Of course people have to do those jobs. It makes sense for them to be paid less than a living wage because it is totally 100% UNSKILLED.
If I can plug a high-school drop-out with the IQ of a moron into a job and get him to ask "Do you want fries with that", there isn't a chance in hell that job should pay a living wage.
You completely sidestepped the reality of the situation: just like any commodity, there is a job MARKET. Educated, high skilled individuals in a certain profession make a certain amout: that amout is what the market can support. Uneducated unskilled individuals make far less, because to make a crappy cheeseburger that costs $1.00, you can't pay your workers all that much money.
It's simple market economics. Our disagreement goes far far deeper here. You believe socialism works. Most rational people understand that it doesn't.
Up the minimum wages, and the price of a Cheeseburger goes up. If the price of a cheesburger goes up, then the prices of the higher-quality products will go up (or NO one will buy cheeseburgers). This is simply supply and demand economics. It's pretty much a natural law.
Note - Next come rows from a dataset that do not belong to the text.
DFT results

PBEsol gives MnLi in #221 (in the MnV lattice) a theoretical band gap of 0.00 eV.
r2SCAN gives ScMnCo in #74 (shear strain of +2.25% between the [010] and [001] directions) (remark: not the ground state) a magnetic moment of 0.82 μB per atom.
SevenNet-l3i5 (machine-learned potential) gives Ta2O5 in #65 (under uniaxial strain of +2.4% in the [010] direction, other dimensions fixed) an energy relative to the unstrained cell of 8.791 meV/atom and a uniaxial stress, positive in tension of 8.007 GPa.
PBE gives Al3Ag in #221 a bulk modulus of 81 GPa.
PBEsol gives GeHf2N4 in P21/m (remark: without LO-TO splitting) a highest zone-center phonon of 886 cm⁻¹.
rev-vdW-DF2 predicts that Li4TaBiNb2O12 in #146 (under uniaxial strain of +3% in the [0001] direction) has an electron effective mass of 2.27 electron masses.
PBE predicts that MgZn6Se7 in #160 has an electron effective mass of 0.10 electron masses.
MACE-MPA-0 (machine-learned potential) predicts that Pd3Co3Si2Ge in #6 (shear strain of +2.25% between the [001] and [010] directions) has an energy relative to the unstrained cell of 1.634 meV/atom and a shear stress of 1.768 GPa.
PBE gives Hf2TiSe6 in #71 a magnetic moment of 0.07 μB per atom.
r2SCAN gives Ag2CuIn3Sn2 in #6 (remark: doubtful) a lattice constant c of 8.062 Å.
WC predicts that Au9In2Sn in #164 has a formation energy of -0.08 eV per atom.
SevenNet-0+D3(BJ) (machine-learned potential) gives AgYOS in #25 a bulk modulus of 79 GPa.
revPBE predicts that InGa6AlN8 in #111 ((001) biaxial strain, ε∥ = +2.4%, ε⊥ = 0) has a theoretical band gap of 1.27 eV.
HSE06@PBE gives Sr2CaMoO6 in #225 a theoretical smallest direct gap of 4.000 eV. In the lab, Sr2CaMoO6 (P21/c) shows an optical gap of 2.7 eV (at room temperature, from the onset of optical absorption).
PBEsol predicts that AlInN2 in #8 (remark: doubtful) has an electron effective mass of 0.19 electron masses.
PBE predicts that Ni3Ag3Al2 in Pmm2 (+2% biaxial strain in the (001) plane) has a density of states within about 0.2 eV of the Fermi level of 0.599 states/eV per atom, an energy relative to the unstrained cell of 5.484 meV/atom and a mean in-plane stress, positive in tension of 3.074 GPa.
BLYP gives Au2VCS in #187 a volume of 18.2 Å³ per atom.
RPBE predicts that C15 ZrCo2 in #227 (remark: doubtful: it includes the strain energy of another functional's geometry) has a formation energy of -0.26 eV per atom. As measured, it has a formation enthalpy of -107 kJ/mol (298 K, direct synthesis calorimetry).
PBE gives HgZnS2 in #156 (under uniaxial strain of -2% in the [11-20] direction) a mean transverse strain of 0.626 %.
r2SCAN gives LaGaO3 in #221 a Poisson's ratio (Hill average) of 0.257, a longitudinal speed of sound in a polycrystal of 7.074 km/s, a transverse speed of sound in a polycrystal of 4.047 km/s and an elastic Debye temperature of 589.6 K.
PET-MAD-S 1.6+D3(BJ) (machine-learned potential) gives CaF2 in #123 a volume of 13.4 Å³ per atom. In experiments on CaF2 (Fm-3m), the volume is 13.59 Å³/atom (diffraction).
PBE+SOC predicts that ZnSiSb2 in #123 (remark: doubtful) has a mean Fermi velocity of 10.21 10⁵ m/s.
r2SCAN predicts that AlSb has a bulk modulus of 56 GPa. When it is measured, the bulk modulus is 59.3 GPa (sphalerite, 300 K, from elastic constants, ultrasonic wave propagation).
HSE06@PBE gives a two-dimensional crystal of Bi2S3 a theoretical band gap of 1.69 eV.
PBE predicts that PtNiGeSi in #31 (under uniaxial strain of +3% in the [010] direction) has a longest distance from Ni to its first shell of neighbours of 3.181 Å and a mean transverse strain of -1.162 %.
TPSS gives HgZnSeTe in R3m a volume of 29.5 Å³ per atom.
r2SCAN predicts that GeO2 in #56 (ε_biax = +4.5% in the (001) plane) (remark: doubtful) has a hole mass (harmonic mean over directions) of 2.577 m_e and an energy relative to the unstrained cell of 27.84 meV/atom.
PBEsol gives V2SnGe in Pmmm (at 12 GPa) a volume of 14.6 Å³ per atom.
PBEsol predicts that rock-salt ScAs has a formation energy of -1.46 eV per atom. When it is measured, the formation enthalpy is -272.7 kJ/mol (NaCl type, 298 K).
PBEsol gives IrNiSi4 in P4/mmm a density of states within about 0.2 eV of the Fermi level of 0.181 states/eV per atom, a shear modulus (Hill average) of 52.15 GPa, a Young's modulus (Hill average) of 142.8 GPa, an elastic constant C11 of 265.6 GPa, an elastic constant C12 of 107.5 GPa and an elastic constant C13 of 161.9 GPa.
MACE-MPA-0 (machine-learned potential) gives Fe2CoNi in #123 a bulk modulus of 181 GPa.
PBE predicts that Ca5Co17Ge6Si2 in #38 has a magnetic moment of 0.39 μB per atom.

Screwing around with the lower payscales, in the end, simply creates inflation. Pay inflation and product cost inflation. It's a never ending cycle. Unless of course you go that step further that all socialist countries do and start putting price limits on everything. Then no one ends up being able to make a living wage, and you create artificial shortages, bread lines, and disaster.
Socialized economies /DO/NOT/WORK.
Ever worse is the 'why should I get an education effect'. See what the high pay rates that the unions managed to negotiate have done. We have a chunk of the population that dropped out of school and went work. They are now largely uneducated, almost totally unskilled, and most are on unemployement now as those high-paying unskilled jobs disappear (welcome to the free market at work).